■ **Source text**

Mini Reviews: Monkeys and Althea

27 May

While I do love or really like most books I read, there are those that don’t affect me one way or the other. This doesn’t mean these are bad in any way, just that they were probably not for me. We can’t love everything we read. Althea by Madeleine Robins and Monkeys by Susan Minot are two such books I read recently that fit the bill. 

Genre: Historical fiction/Regency romance

Author: Madeleine Robins

Publisher: Fawcett

Pub date: 1977

Source: LibraryThing Early Reviewer

Althea is a spirited young woman who keeps house for her difficult father and spoilt-brat brother. When her father disowns her yet again, she runs away to her sister Marie in London. In London, she is presented to the Ton. Althea ha snot only to learn about the minutia of etiquette in society, but has also to learn to keep her sarcastic tongue under control.

In this society, she soon racks up many eligible men who are interested in her. The story then starts to take some twists – romantic entanglements, unsuitable beaus, misunderstandings and new friends.

This story is set in a time so alien to everything I’ve known that it was interesting reading about it. Althea is an easy character to like – she is witty, well-read, interested in learning and dismissive of many of the rigid expectations of her time.

■ **Task to carry out**
For each statement, say whether it agrees with the book review above, answering yes or no and quoting the words that decide it.
1. The publisher of the historical fiction/Regency romance is Fawcett.
2. Althea runs away to her brother in London.
3. The reviewer finds Althea a hard character to like.

■ **Given entries**
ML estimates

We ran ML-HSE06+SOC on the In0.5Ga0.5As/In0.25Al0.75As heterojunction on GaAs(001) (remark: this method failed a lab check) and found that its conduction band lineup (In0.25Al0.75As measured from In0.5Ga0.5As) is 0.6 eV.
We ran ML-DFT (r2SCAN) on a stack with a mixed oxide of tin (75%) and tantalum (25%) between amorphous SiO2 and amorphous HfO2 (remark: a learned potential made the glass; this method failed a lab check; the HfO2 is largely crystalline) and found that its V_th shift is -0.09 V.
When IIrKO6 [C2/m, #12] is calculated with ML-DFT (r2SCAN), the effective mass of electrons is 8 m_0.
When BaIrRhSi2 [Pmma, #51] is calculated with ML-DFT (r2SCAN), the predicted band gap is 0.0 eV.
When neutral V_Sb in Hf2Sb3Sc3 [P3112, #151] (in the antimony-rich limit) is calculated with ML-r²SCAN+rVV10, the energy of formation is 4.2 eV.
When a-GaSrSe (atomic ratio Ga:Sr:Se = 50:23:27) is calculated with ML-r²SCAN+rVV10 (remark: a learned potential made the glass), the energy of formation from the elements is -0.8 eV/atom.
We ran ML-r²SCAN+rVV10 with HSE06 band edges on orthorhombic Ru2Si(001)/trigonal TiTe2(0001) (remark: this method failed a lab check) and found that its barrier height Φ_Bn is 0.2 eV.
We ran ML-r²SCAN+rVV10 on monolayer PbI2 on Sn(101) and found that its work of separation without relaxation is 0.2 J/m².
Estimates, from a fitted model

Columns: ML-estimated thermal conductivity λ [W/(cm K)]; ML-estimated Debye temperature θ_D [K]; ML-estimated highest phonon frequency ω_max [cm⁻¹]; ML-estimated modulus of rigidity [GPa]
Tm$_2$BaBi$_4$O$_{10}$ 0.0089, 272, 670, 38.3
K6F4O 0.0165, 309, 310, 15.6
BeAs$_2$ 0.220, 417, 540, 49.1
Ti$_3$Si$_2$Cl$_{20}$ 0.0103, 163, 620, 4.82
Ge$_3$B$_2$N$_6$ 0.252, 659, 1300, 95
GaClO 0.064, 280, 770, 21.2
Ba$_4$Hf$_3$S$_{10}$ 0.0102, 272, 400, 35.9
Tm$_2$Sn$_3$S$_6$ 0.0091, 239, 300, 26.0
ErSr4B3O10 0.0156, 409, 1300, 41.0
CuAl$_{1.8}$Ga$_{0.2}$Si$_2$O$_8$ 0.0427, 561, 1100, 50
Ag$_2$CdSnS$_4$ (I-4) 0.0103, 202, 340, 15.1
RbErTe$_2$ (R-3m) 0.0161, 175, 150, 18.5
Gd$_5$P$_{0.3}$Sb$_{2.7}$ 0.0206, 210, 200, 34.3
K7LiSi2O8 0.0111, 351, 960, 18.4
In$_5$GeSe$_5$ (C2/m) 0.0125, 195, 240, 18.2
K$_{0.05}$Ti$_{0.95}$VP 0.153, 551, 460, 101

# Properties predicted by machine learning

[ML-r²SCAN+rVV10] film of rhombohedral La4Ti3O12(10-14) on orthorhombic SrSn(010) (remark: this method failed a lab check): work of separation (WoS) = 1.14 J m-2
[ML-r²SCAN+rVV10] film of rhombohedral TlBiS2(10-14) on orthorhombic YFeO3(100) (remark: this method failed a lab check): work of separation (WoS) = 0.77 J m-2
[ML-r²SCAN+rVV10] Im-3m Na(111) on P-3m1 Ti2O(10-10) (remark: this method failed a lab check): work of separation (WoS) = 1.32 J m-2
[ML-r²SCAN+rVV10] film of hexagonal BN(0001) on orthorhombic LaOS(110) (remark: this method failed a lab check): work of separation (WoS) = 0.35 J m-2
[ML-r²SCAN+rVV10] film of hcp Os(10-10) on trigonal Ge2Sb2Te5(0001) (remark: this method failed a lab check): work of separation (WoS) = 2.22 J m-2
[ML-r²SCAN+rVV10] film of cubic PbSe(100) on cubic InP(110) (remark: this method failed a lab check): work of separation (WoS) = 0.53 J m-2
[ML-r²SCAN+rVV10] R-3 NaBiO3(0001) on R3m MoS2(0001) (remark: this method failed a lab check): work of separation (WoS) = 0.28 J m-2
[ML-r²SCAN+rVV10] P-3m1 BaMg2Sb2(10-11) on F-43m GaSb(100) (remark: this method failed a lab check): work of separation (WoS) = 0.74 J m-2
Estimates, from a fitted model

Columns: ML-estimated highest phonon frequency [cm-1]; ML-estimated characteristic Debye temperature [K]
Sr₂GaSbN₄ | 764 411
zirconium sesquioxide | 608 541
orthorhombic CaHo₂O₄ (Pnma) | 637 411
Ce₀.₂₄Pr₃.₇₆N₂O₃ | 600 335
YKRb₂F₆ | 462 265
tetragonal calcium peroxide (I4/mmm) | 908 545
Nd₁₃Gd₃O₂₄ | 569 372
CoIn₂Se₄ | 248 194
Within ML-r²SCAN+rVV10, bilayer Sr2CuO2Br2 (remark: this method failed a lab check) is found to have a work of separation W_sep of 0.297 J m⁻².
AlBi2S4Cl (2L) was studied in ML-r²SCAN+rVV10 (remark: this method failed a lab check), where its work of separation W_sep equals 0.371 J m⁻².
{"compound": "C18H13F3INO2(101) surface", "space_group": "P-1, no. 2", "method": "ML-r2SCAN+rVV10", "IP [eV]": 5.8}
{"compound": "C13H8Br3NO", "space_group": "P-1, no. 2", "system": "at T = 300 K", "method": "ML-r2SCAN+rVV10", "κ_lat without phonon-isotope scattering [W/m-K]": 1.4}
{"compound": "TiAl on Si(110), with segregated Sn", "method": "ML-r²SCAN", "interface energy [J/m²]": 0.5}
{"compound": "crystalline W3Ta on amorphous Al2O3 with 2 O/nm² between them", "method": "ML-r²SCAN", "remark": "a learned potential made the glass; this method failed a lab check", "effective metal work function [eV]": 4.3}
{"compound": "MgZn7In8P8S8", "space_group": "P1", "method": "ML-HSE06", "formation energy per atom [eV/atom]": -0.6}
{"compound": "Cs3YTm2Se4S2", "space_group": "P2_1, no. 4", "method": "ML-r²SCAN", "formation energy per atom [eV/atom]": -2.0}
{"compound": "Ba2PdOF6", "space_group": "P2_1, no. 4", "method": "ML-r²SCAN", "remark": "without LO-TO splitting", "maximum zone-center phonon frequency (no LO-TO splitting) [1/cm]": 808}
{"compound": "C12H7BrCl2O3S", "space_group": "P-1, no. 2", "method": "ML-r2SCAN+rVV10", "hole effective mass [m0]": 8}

■ **Solution to this problem**
1. Yes: "Publisher: Fawcett"
2. No: "she runs away to her sister Marie in London"
3. No: "Althea is an easy character to like"